By the early 21st century, China had joined 50 international governmental organizations and more than a thousand international non-governmental organizations. Within these bodies, China sought to assume a leadership role comparable to that of the United States and its allies, aiming to steer agendas and influence outcomes. Not only did China turn out to be adept at working within the rules to shift institutional directions but also at exploiting loopholes, as, for example, in trade organizations, where its compliance with the established norms has been selective. The U.S. expectations about China’s economic liberalization and democratic reform, however, proved to be distorted.

“The underlying issue was the assumption that China would adopt a worldview similar to the U.S. upon deeper integration,” Mastro says. “Had there been a more nuanced understanding of China's strategic intentions, the U.S. might have reinforced certain norms and established new rules to limit China's influence more effectively.”

While we might think there are all kinds of constraints to [China’s calculus on Taiwan], those are not actually in place.

Taiwan and a Changing Military Balance of Power

Just as the United States was mistaken in believing that international institutions would limit China's actions in foreign policy, it might also be wrong in assuming that China's integration into the global economy has changed its stance on the use of force or that China will consider the cost of attacking Taiwan too high.

According to Mastro, Taiwan is another case where Beijing measures costs and benefits differently from Washinton. “While we might think there are constraints on Chinese [calculus on Taiwan], those constraints are often not actually in place.”

For China, Mastro explains, Taiwan is of utmost importance and deeply connected to the legitimacy of the Chinese Communist Party.

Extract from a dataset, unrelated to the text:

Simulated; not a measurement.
{"molecule": "MoF(NH2)", "what": "How amidofluoromolybdenum ionises, takes up an electron and breaks into ions, in the gas", "formula": "H2FMoN", "ligands": {"NH2": "amido"}, "about": "Each species is calculated as one molecule in vacuum, in its lowest form found. Molecules are chosen to fill series, and some have never been made.", "series": ["The ions of MF(NH2), in the gas", "The ions of Mo(NH2)X, in the gas", "The ions of MoFX, in the gas", "The ions of MoFₙ(NH2), in the gas", "The ions of MoF₂₋ₙ(NH2)ₙ, in the gas", "Ions by the loss of F from MF(NH2), in the gas", "Ions by the loss of X from Mo(NH2)X, in the gas", "Ions by the loss of F from MoFX, in the gas", "Ions by the loss of F from MoFₙ(NH2), in the gas", "Ions by the loss of NH2 from MF(NH2), in the gas", "Ions by the loss of NH2 from Mo(NH2)X, in the gas", "Ions by the loss of X from MoFX, in the gas", "Ions by the loss of NH2 from MoFₙ(NH2), in the gas"], "method": {"program": "PySCF 2.15.1, with density fitting. Our own code converges most of its orbitals, by direct minimisation, moves the atoms, and does some of its sums in a faster order.", "structures": "Relaxed in ωB97X-D3(BJ) and def2-TZVP (def2-SVP on C and H past 12 atoms), with core potentials beyond Kr, and with diffuse s and p functions for an anion. Differences of its forces gave the harmonic vibrations.", "search": "A neutral's shapes, conformers and spins were searched with the learned potential OrbMol-v2, and then with DFT. Each ion was relaxed in its likely spins, first in def2-SVP, from the neutral's structure, from forms that the potential proposed and, with up to 8 atoms, from stretched and bent ones. It's the lowest form that any start reached, even if its bonds changed. Other isomers weren't searched for, and may lie lower.", "energies": "Differences of single points on those structures, with all electrons and scalar relativity (X2C), in x2c-TZVPPall with diffuse s, p and d functions (on H, x2c-TZVPall with a diffuse s). Each electronic state is the lowest found in ωB97X-D3(BJ), and the other methods start from it. Open shells are unrestricted,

She stresses that her research indicates that, as part of China's use of economic power, there is good reason to suspect that international isolation and condemnation in response to a Chinese assault on Taiwan would be relatively mild. ”Most strategic partnerships include clauses where countries agree not to let political issues like Taiwan affect their economic relationships,” Mastro says. “This, combined with the changing military balance of power, is something I hope readers understand from my book.

Lessons for U.S. Strategy

In the last chapter of her book, Mastro discusses the implications of China’s upstart strategy for U.S. policy and offers guidance on how Wahington can address China’s rise. “The United States needs to target its approaches to build and maintain a competitive edge with its own version of an upstart strategy,” Mastro writes. Specifically, the United States should avoid emulating all of China's successes, promote emulation where it maintains competitive advantages, close the gaps China exploits to build power, and embrace its unique entrepreneurial approaches.

“The overall goal should be to move competition into areas where the United States has an advantage and reduce the impact of Chinese strategies where China enjoys advantages,” Mastro notes.

But how realistic is it for the United States to play the long game in this manner, given its four-year election cycle and current politically polarized environment?

Mastro recognizes that not only does the U.S. domestic political system make it difficult for policies to continue from one administration to another, but it also increases the cost of entrepreneurial thinking for any administration interested in implementing a new approach during its four-year term. Entrepreneurial actions require a degree of experimentation, but our politicians are averse to taking risks with actions and policies that might require course adjustment.  

Ultimately, Mastro concludes, it is a question of leadership. “I think the rise of China and the challenge of China is of such importance and urgency that you need leaders to put their political aspirations aside and think in a more calculated, strategic way. You need that kind of leadership and courage in our system for us to be able to compete with China.”